# arithmetic series expressed in sigma notation

• Feb 5th 2007, 01:38 PM
kcsteven
arithmetic series expressed in sigma notation
I know that an arithmetic series of n terms can be written :
a + (a+d) + (a+2d) +...+ [a+(n-1)d] but I am not sure how to write it in sigma notation, I was thinking the lower limit would start at 1 but what about the upper limit? And since the sum of the integers is increasing each time would it be (n+1)? Could a formula be written in terms of a, d and n for the sum of this series that would make sense to me? What I am trying to say is can you explain it so I can understand it.
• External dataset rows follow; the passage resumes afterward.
Estimates from a network trained on simulations for materials that may not exist

We ran ML-HSE06 + spin-orbit coupling on Zn0.1875Cd0.8125Se/In0.4375Al0.5625As on GaSb(110) (remark: this method failed a lab check) and found that its VBO (first layer − the second layer) is -0.72 eV. We ran ML-r²SCAN on a learned potential's paths on Sn migration by the vacancy mechanism in InSn2Sb (I-42d) (path: the easiest) and found that its activation barrier for hopping is 0.88 eV. We ran ML-r²SCAN on a learned potential's paths on Ge migration by the interstitial mechanism in MoGe2 (I4/mmm) (path: the easiest) and found that its activation barrier for hopping is 0.25 eV. We ran ML-DFT (r2SCAN) on a Mg2Zn10Cu3Ir9(110) slab (I4/mmm, #139) and found that its electron work function is 4.64 eV. When 40.8Al2O3-32.4SrO-26.8SiO2 glass (mol%) is calculated with an ML model of a learned potential, the ρ is 3.15 g/cm³. We ran ML-hybrid DFT (HSE06) on SrRh2O4 (I41, #80) and found that its estimated band gap is 2.79 eV. We ran ML-r²SCAN+rVV10 on (NH4)2Mg(SO4)2·6H2O (P21/c, #14) and found that its electron effective mass m* is 0.54 m₀. We ran ML-hybrid DFT (HSE06) on NbV2Ag9S12 (Pmn21, #31) and found that its estimated band gap is 1.51 eV. When a Cu_i center in CaBi6V4O20 (P-1, #2) is calculated with ML-r²SCAN with HSE06 band edges (remark: further charges may be stable), the donor level (+/0) above E_v is 2.95 eV. When LiSi2Sb3 (Cc, #9) is calculated with ML-r²SCAN+rVV10, the K_0 is 42.3 GPa. When Mo2C (101) (ζ-Fe2N structure) covered by Ga (010) is calculated with ML-r²SCAN+rVV10 (remark: this method failed a lab check), the W_sep is 2.98 J m-2. We ran ML-r²SCAN+rVV10 on Sc2Te3 (Fdd2, #43) and found that its heat of formation is -1.39 eV per atom.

HgBe3Te4(1 0 0) surface (P-43m) by ML-DFT (r2SCAN) -> H adsorption energy (r2SCAN) 1.07 eV
amorphous In0.39W0.4Sn0.21O2.205 by ML-r2SCAN+rVV10 (remark: a learned potential made the glass) -> ΔE_form -2.01 eV atom⁻¹
W3Ag on amorphous SiO2 by ML-DFT (r2SCAN) (remark: a learned potential made the glass; this method failed a lab check) -> effective work function (EWF) 3.97 eV
amorphous Hf0.67Y0.18W0.08Al0.07O1.955 by ML-r2SCAN with HSE06's shift (remark: a learned potential made the glass; this method failed a lab check) -> estimated band gap energy by the Tauc method 4.44 eV
KNbO2F2 (P21/c), (20-3) surface, from the bulk band edges by ML-hybrid DFT (HSE06) -> ionisation energy 8.12 eV
Sb(SeH)Se (Pnma) by ML-r2SCAN+rVV10 -> electron effective mass 0.37 mₑ
BaMg4Co3Au8 (R3m) by ML-DFT-PBEsol -> intrinsic resistivity at 300 K 30.1 μΩ·cm
PbZn31O16S16 (C2) by ML-hybrid DFT (HSE06) -> electronic dielectric constant 4.84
Estimates from a network trained on simulations for possibly hypothetical materials (not simulated directly)

- melt-quenched amorphous 40.3SiO2·19.5La2O3·14.8B2O3·25.5ZrO2: ML-r²SCAN+rVV10 (remark: a learned potential made the glass) formation energy -3.29 eV/atom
1. Cu(100)/ML PdSe2 junction: ML-r²SCAN+rVV10 unrelaxed separation energy per unit area 2.01 J m-2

Properties predicted by machine learning for materials that may not exist (not first-principles results)

We ran ML-r²SCAN+U on tetragonal Fe15Ni3GeO21 (space group P42/nmc) and found that its compression modulus is 178 GPa.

Task: estimate the ML-r²SCAN+rVV10 result for TaVCS<sub>2</sub> (space group No. 156).
Answer: cohesive energy E<sub>c</sub> including the spin-orbit interaction 6.30 eV per atom

Q: What does ML-r²SCAN+rVV10 give for C<sub>13</sub>H<sub>14</sub>Cl<sub>2</sub>P<sub>2</sub>Pb (space group No. 11)?
A: The cohesive energy E<sub>c</sub> including the spin-orbit interaction is 4.67 eV per atom.

Q: What does ML-r2SCAN give for RbCo2Sb2 (space group I4/mmm)?
A: The cohesive energy E<sub>c</sub> including the spin-orbit interaction is 3.09 eV per atom.

Task: estimate the ML-r²SCAN+rVV10 result for AgNaI<sub>2</sub> (space group No. 12).
Answer: cohesive energy E<sub>c</sub> including the spin-orbit interaction 2.45 eV per atom

Q: What does ML-r2SCAN give for La<sub>2</sub>AlSn<sub>2</sub> (space group No. 71)?
A: The cohesive energy E<sub>c</sub> including the spin-orbit interaction is 4.21 eV per atom.

Q: What does ML-r²SCAN+rVV10 give for Na<sub>3</sub>Ba<sub>3</sub>As<sub>2</sub>P (space group No. 162)?
A: The cohesive energy E<sub>c</sub> including the spin-orbit interaction is 3.25 eV per atom.

Task: estimate the ML-r2SCAN result for Sr<sub>2</sub>CaCu<sub>2</sub>HgO<sub>6</sub> (space group No. 123).
Answer: cohesive energy E<sub>c</sub> including the spin-orbit interaction 4.46 eV per atom

Q: What does ML-r2SCAN give for Co2IrAu3 (space group P4/mmm)?
A: The cohesive energy E<sub>c</sub> including the spin-orbit interaction is 4.23 eV per atom.

Task: estimate the ML-r2SCAN result for Sc3RuP3 (space group Pnma).
Answer: cohesive energy E<sub>c</sub> including the spin-orbit interaction 5.48 eV per atom

Q: What does ML-r²SCAN+rVV10 give for In<sub>2</sub>Fe<sub>3</sub>Cu<sub>6</sub>Sn<sub>3</sub>Te<sub>12</sub>Se<sub>3</sub> (space group No. 8)?
A: The cohesive energy E<sub>c</sub> including the spin-orbit interaction is 3.28 eV per atom.

Q: What does ML-r2SCAN give for Nb<sub>2</sub>Pd<sub>6</sub>Mn (space group No. 12)?
A: The cohesive energy E<sub>c</sub> including the spin-orbit interaction is 4.91 eV per atom.

Q: What does ML-r2SCAN give for WCoPt<sub>6</sub> (space group No. 12)?
A: The cohesive energy E<sub>c</sub> including the spin-orbit interaction is 5.58 eV per atom.

Task: estimate the ML-r2SCAN result for Ir<sub>2</sub>TaSi (space group No. 63).
Answer: cohesive energy E<sub>c</sub> including the spin-orbit interaction 6.99 eV per atom

Task: estimate the ML-r²SCAN+rVV10 result for Ba<sub>2</sub>MnRh<sub>3</sub>Sb<sub>4</sub> (space group No. 115).
Answer: cohesive energy E<sub>c</sub> including the spin-orbit interaction 4.28 eV per atom

Task: estimate the ML-r2SCAN result for In<sub>2</sub>Ga<sub>3</sub>Sn (space group No. 15).
Answer: cohesive energy E<sub>c</sub> including the spin-orbit interaction 2.52 eV per atom

Q: What does ML-r2SCAN give for Y8AuIr2 (space group C2/m)?
A: The cohesive energy E<sub>c</sub> including the spin-orbit interaction is 5.04 eV per atom.

Q: What does ML-r²SCAN+rVV10 give for La<sub>2</sub>MnAu<sub>3</sub>Bi<sub>4</sub> (space group No. 107)?
A: The cohesive energy E<sub>c</sub> including the spin-orbit interaction is 3.70 eV per atom.

Q: What does ML-r²SCAN+rVV10 give for NaInI<sub>2</sub> (space group No. 12)?
A: The cohesive energy E<sub>c</sub> including the spin-orbit interaction is 2.42 eV per atom.

Task: estimate the ML-r2SCAN result for Mn<sub>2</sub>SnZn (space group No. 47).
Answer: cohesive energy E<sub>c</sub> including the spin-orbit interaction 2.86 eV per atom

Q: What does ML-r2SCAN give for LuPtCuSi (space group Cmc21)?
A: The cohesive energy E<sub>c</sub> including the spin-orbit interaction is 5.32 eV per atom.

Task: estimate the ML-r2SCAN result for B<sub>6</sub>RhAu<sub>2</sub>C (space group No. 14).
Answer: cohesive energy E<sub>c</sub> including the spin-orbit interaction 5.74 eV per atom

Task: estimate the ML-r2SCAN result for Ti<sub>3</sub>NbMn<sub>8</sub> (space group No. 156).
Answer: cohesive energy E<sub>c</sub> including the spin-orbit interaction 3.99 eV per atom

Q: What does ML-r2SCAN give for PdSi<sub>7</sub>Pt<sub>4</sub> (space group No. 2)?
A: The cohesive energy E<sub>c</sub> including the spin-orbit interaction is 5.30 eV per atom.

Q: What does ML-r2SCAN give for Mg<sub>3</sub>Al<sub>2</sub>Ga<sub>4</sub>Rh<sub>3</sub> (space group No. 63)?
A: The cohesive energy E<sub>c</sub> including the spin-orbit interaction is 3.82 eV per atom.

Q: What does ML-r2SCAN give for LaCr7Co9Si9 (space group Pnma)?
A: The cohesive energy E<sub>c</sub> including the spin-orbit interaction is 4.69 eV per atom.

Task: estimate the ML-r2SCAN result for CaFe2O5 (space group Pbca).
Answer: cohesive energy E<sub>c</sub> including the spin-orbit interaction 5.12 eV per atom

Q: What does ML-r2SCAN give for Ce2HfSnO6 (space group I4mm)?
A: The cohesive energy E<sub>c</sub> including the spin-orbit interaction is 6.60 eV per atom.

Task: estimate the ML-r2SCAN result for Sc3PdIr12 (space group P4/mmm).
Answer: cohesive energy E<sub>c</sub> including the spin-orbit interaction 6.33 eV per atom

Task: estimate the ML-r2SCAN result for PtCu<sub>4</sub>Zn<sub>4</sub> (space group No. 139).
Answer: cohesive energy E<sub>c</sub> including the spin-orbit interaction 3.12 eV per atom

Task: estimate the ML-r²SCAN+rVV10 result for Ca<sub>2</sub>SnAs (space group No. 123).
Answer: cohesive energy E<sub>c</sub> including the spin-orbit interaction 3.62 eV per atom

Q: What does ML-r2SCAN give for ZrTi<sub>5</sub>Fe<sub>4</sub> (space group No. 123)?
A: The cohesive energy E<sub>c</sub> including the spin-orbit interaction is 4.90 eV per atom.

Task: estimate the ML-r²SCAN+rVV10 result for Re<sub>8</sub>Rh<sub>4</sub>S<sub>8</sub>Br<sub>33</sub>Cl<sub>11</sub> (space group No. 1).
Answer: cohesive energy E<sub>c</sub> including the spin-orbit interaction 3.20 eV per atom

ZrTi2 [No. 123]
functional: ML-r2SCAN
predicted energy gap: 0.00 eV

SeIn2Te2 [P21/m]
functional: ML-r2SCAN+rVV10
remark: without LO-TO splitting
top zone-centre optical mode: 220 cm^-1

Ca2InO3Cl [No. 13], (111) surface plane
functional: ML-r2SCAN+rVV10
ionization potential (IP): 5.32 eV

La8O5V3 [R-3m]
functional: ML-r2SCAN
shear elastic modulus: 39.2 GPa

Ba12NiRu3O28 [No. 1], migration of the O vacancy, path: the easiest
functional: ML-r2SCAN on a learned potential's paths
migration energy ΔEm: 0.96 eV

BaTiN2 [No. 2]
functional: ML-r2SCAN, averaged at 300 K, over all directions
mean hole effective mass mh*: 1.82 mₑ

CsGdW2O8 [No. 15]
functional: ML-r2SCAN+U
heat of formation: -2.71 eV atom⁻¹

MgZnCuNiF12 [No. 1]
functional: ML-r2SCAN+U
remark: without LO-TO splitting
top zone-centre optical mode: 681 cm^-1

Li6Mg5PbS18 [No. 160], migration of the S vacancy, path: the easiest
functional: ML-r2SCAN on a learned potential's paths
migration energy ΔEm: 0.93 eV

K3VO3S [P21/m], Ca on K's site, in the growth that favours it most
functional: ML-r2SCAN with HSE06 band edges
remark: further charges may be stable
formation energy with the Fermi level at midgap: -0.12 eV

BiGa2Si4SbTe12 [P1]
functional: ML-HSE06
predicted energy gap: 1.44 eV

Fe (100)/ML MoS2
functional: ML-r2SCAN+rVV10 with HSE06 band edges
remark: this method failed a lab check
ΦBn: 0.55 eV

TiMn3Rh4 [No. 176]
functional: ML-r2SCAN
heat of formation: -0.55 eV atom⁻¹

CaSnO3 (001) with an In (101) overlayer
functional: ML-r2SCAN+rVV10
remark: this method failed a lab check
work of separation W_sep: 1.00 J/m^2

crystalline Ba3W on amorphous HfO2
functional: ML-r2SCAN
remark: a learned potential made the glass
unrelaxed work of adhesion: 2.66 J/m^2

Au3NbTe4 [P-43m], W on Nb's site, in the growth that favours it most
functional: ML-r2SCAN+rVV10 with HSE06 band edges
remark: further charges may be stable
formation energy with the Fermi level at midgap: 1.56 eV

VCrB4 [No. 119]
functional: ML-r2SCAN
remark: without LO-TO splitting
top zone-centre optical mode: 954 cm^-1

YTaO4 (−111) with a Mg (0001) overlayer
functional: ML-r2SCAN+rVV10
remark: this method failed a lab check
work of separation W_sep: 0.72 J/m^2

Ag2CoPO4 [No. 1]
functional: ML-r2SCAN
εs: 11.1

C15 MgCu2 (110) on tetragonal MgSiAs2 (001)
functional: ML-r2SCAN+rVV10 with HSE06 band edges
remark: this method failed a lab check
ΦBn: 0.85 eV

Hf3CuAl [No. 63]
functional: ML-r2SCAN
heat of formation: -0.25 eV atom⁻¹

Ba2SrSnSe4 [No. 10], (102) surface plane, from the bulk band edges
functional: ML-r2SCAN+rVV10
ionization potential (IP): 3.99 eV

amorphous Sb0.92N0.08 (2.202 g/cm3)
functional: ML-r2SCAN+rVV10
remark: a learned potential made the glass
formation energy relative to the pure elements: 0.24 eV atom⁻¹

RbCuPS4 [No. 140]
functional: ML-HSE06
predicted energy gap: 1.70 eV

Li5ErO4 [No. 13]
functional: ML-r2SCAN
compression modulus: 97 GPa

Ga8Ti7OsO28 [No. 98], temp. 300 K
functional: ML-r2SCAN
κL (isotopically pure): 4.4 W/mK

orthorhombic Ta5B6 (010) on cubic BAs (111)A, coincidence cell 4
functional: ML-r2SCAN+rVV10
remark: this method failed a lab check
work of separation W_sep: 3.60 J/m^2

amorphous Ga0.56As0.44
functional: ML-r2SCAN+D3
remark: a learned potential made the glass
energy of formation (E_form): -0.41 eV atom⁻¹

ordered TiMnCoGe0.5Si0.5 [No. 115]
functional: ML-r2SCAN
heat of formation: -0.44 eV atom⁻¹

Y2Mn2O3S2 [No. 160], (0001) surface plane
functional: ML-r2SCAN
E_surf: 0.83 J/m^2

Fe0.62B0.3Y0.08 glass
functional: ML-r2SCAN
remark: a learned potential made the glass; the modulus is about 15% above a fully relaxed glass's
elastic modulus: 162 GPa

amorphous silicon lanthanum oxynitride (Si0.94La0.06O1.558N0.275)
functional: ML-r2SCAN
remark: a learned potential made the glass
predicted E_gap (incl. tail states): 3.68 eV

# Predictions of a model fitted to DFT for known or invented materials

At the ML-r2SCAN meta-GGA level, cubic ScPt2 [Fd-3m] shows a resistivity at 300 K of 46.2 μΩ cm. According to ML-r2SCAN+rVV10 with HSE06 band edges, the Cu (110)/BiOBr monolayer contact (remark: this method failed a lab check) has an electron barrier of -0.58 eV.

C15H8N2OSe in P21, monoclinic / ML-r2SCAN+rVV10 / mh* (DOS) 6.5 m_0
Ca3Ga3SbV2O14 in P321 / ML-r2SCANh / atomic volume 12.9 Å³ per atom
SrNd5Ga5Rh in P-6m2, hexagonal / ML-r2SCAN / reflectance at 550 nm 54.1 %
In6PtAs2Se3 in C2/m, monoclinic / ML-r2SCAN / cohesive energy per atom 3.29 eV per atom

At the ML-r2SCAN level, Ac3PtO7 (Cmcm) shows a cohesive energy per atom with spin-orbit coupling (SOC) of 5.94 eV/atom. At the ML-r2SCAN level, Hf₃Rh₂Sn₃ intermetallic (P6̄2m, no. 189) shows a cohesive energy per atom with spin-orbit coupling (SOC) of 5.37 eV/atom. At the ML-r2SCAN level, Sc₂Pd₄SiSn₃ (P4̄m2, no. 115) shows a cohesive energy per atom with spin-orbit coupling (SOC) of 4.44 eV/atom. According to ML-r2SCAN+rVV10, SrBiAuBa₃ intermetallic (P2₁/m, no. 11) has a cohesive energy per atom with spin-orbit coupling (SOC) of 3.17 eV/atom. At the ML-r2SCAN level, Zr5Sn2GeBi (P63/mcm) shows a cohesive energy per atom with spin-orbit coupling (SOC) of 5.06 eV/atom. According to ML-r2SCAN, zirconium technetium silicide (ZrTc₂Si) (Cmcm, no. 63) has a cohesive energy per atom with spin-orbit coupling (SOC) of 6.22 eV/atom. At the ML-r2SCAN level, Ti₃VNi₂ intermetallic (P1̄, no. 2) shows a cohesive energy per atom with spin-orbit coupling (SOC) of 4.84 eV/atom. According to ML-r2SCAN, Ni₂Pt₃Au intermetallic (C2/m, no. 12) has a cohesive energy per atom with spin-orbit coupling (SOC) of 4.74 eV/atom. According to ML-r2SCAN, In2BiIrO8 (Cmmm) has a cohesive energy per atom with spin-orbit coupling (SOC) of 4.18 eV/atom. According to ML-r2SCAN+rVV10, GaNaOS (Cc, no. 9) has a cohesive energy per atom with spin-orbit coupling (SOC) of 4.11 eV/atom. According to ML-r2SCAN, CaYMg₂Ga₄ intermetallic (Amm2, no. 38) has a cohesive energy per atom with spin-orbit coupling (SOC) of 3.04 eV/atom. At the ML-r2SCAN level, Ti₆CuAl intermetallic (P6̄m2, no. 187) shows a cohesive energy per atom with spin-orbit coupling (SOC) of 4.55 eV/atom. At the ML-r2SCAN+rVV10 level, sodium silver palladium bromide (NaAg₂PdBr₈) (P2/m, no. 10) shows a cohesive energy per atom with spin-orbit coupling (SOC) of 2.46 eV/atom. At the ML-r2SCAN+rVV10 level, FrHgSeBr (P3m1, no. 156) shows a cohesive energy per atom with spin-orbit coupling (SOC) of 2.35 eV/atom. According to ML-r2SCAN, CaIrZn₂ intermetallic (P1̄, no. 2) has a cohesive energy per atom with spin-orbit coupling (SOC) of 3.19 eV/atom. At the ML-r2SCAN level, La₄In₆Ag₂Sb₃Au₃ (P4̄m2, no. 115) shows a cohesive energy per atom with spin-orbit coupling (SOC) of 3.62 eV/atom. At the ML-r2SCAN level, lanthanum magnesium boride (La₇Mg₅B₃) (Pmma, no. 51) shows a cohesive energy per atom with spin-orbit coupling (SOC) of 3.76 eV/atom. At the ML-r2SCAN level, CuAg₃Sb₂Au₃ (P4̄3m, no. 215) shows a cohesive energy per atom with spin-orbit coupling (SOC) of 3.13 eV/atom. According to ML-r2SCAN, W2Ir2Ni (P3m1) has a cohesive energy per atom with spin-orbit coupling (SOC) of 6.68 eV/atom. According to ML-r2SCAN, SrPdMgSn₂ intermetallic (I4̄m2, no. 119) has a cohesive energy per atom with spin-orbit coupling (SOC) of 3.35 eV/atom. At the ML-r2SCAN+rVV10 level, lanthanum molybdenum arsenide (La₃MoAs₅) (P4bm, no. 100) shows a cohesive energy per atom with spin-orbit coupling (SOC) of 4.93 eV/atom. At the ML-r2SCAN level, MgPdWCu intermetallic (Pmmm, no. 47) shows a cohesive energy per atom with spin-orbit coupling (SOC) of 4.36 eV/atom. According to ML-r2SCAN, Sc₄LiGa₁₂ intermetallic (Im3̄m, no. 229) has a cohesive energy per atom with spin-orbit coupling (SOC) of 3.45 eV/atom. According to ML-r2SCAN, BaZnAl3 (I4mm) has a cohesive energy per atom with spin-orbit coupling (SOC) of 3.14 eV/atom.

I would appreciat it, I hope this makes sense to you, I don't know if this sounds logical, I am just trying to understand sums of series.
Thank you!!!!!!!!!!
Keith Stevens
• Feb 5th 2007, 02:11 PM
Plato
$\displaystyle \sum\limits_{k = 0}^{n - 1} {\left( {a + kd} \right)} = \sum\limits_{k = 1}^n {\left( {a + \left( {k - 1} \right)d} \right)}$
• Feb 5th 2007, 02:56 PM
kcsteven
an arithmetic series of n terms
:) Thank you, I guess the light goes on a little slower for some than others, I am workin on speeding up the brain but sometime when I look at a problem or a question for a long period of time and do not understand, it is nice to have this forum to help make sense of it all.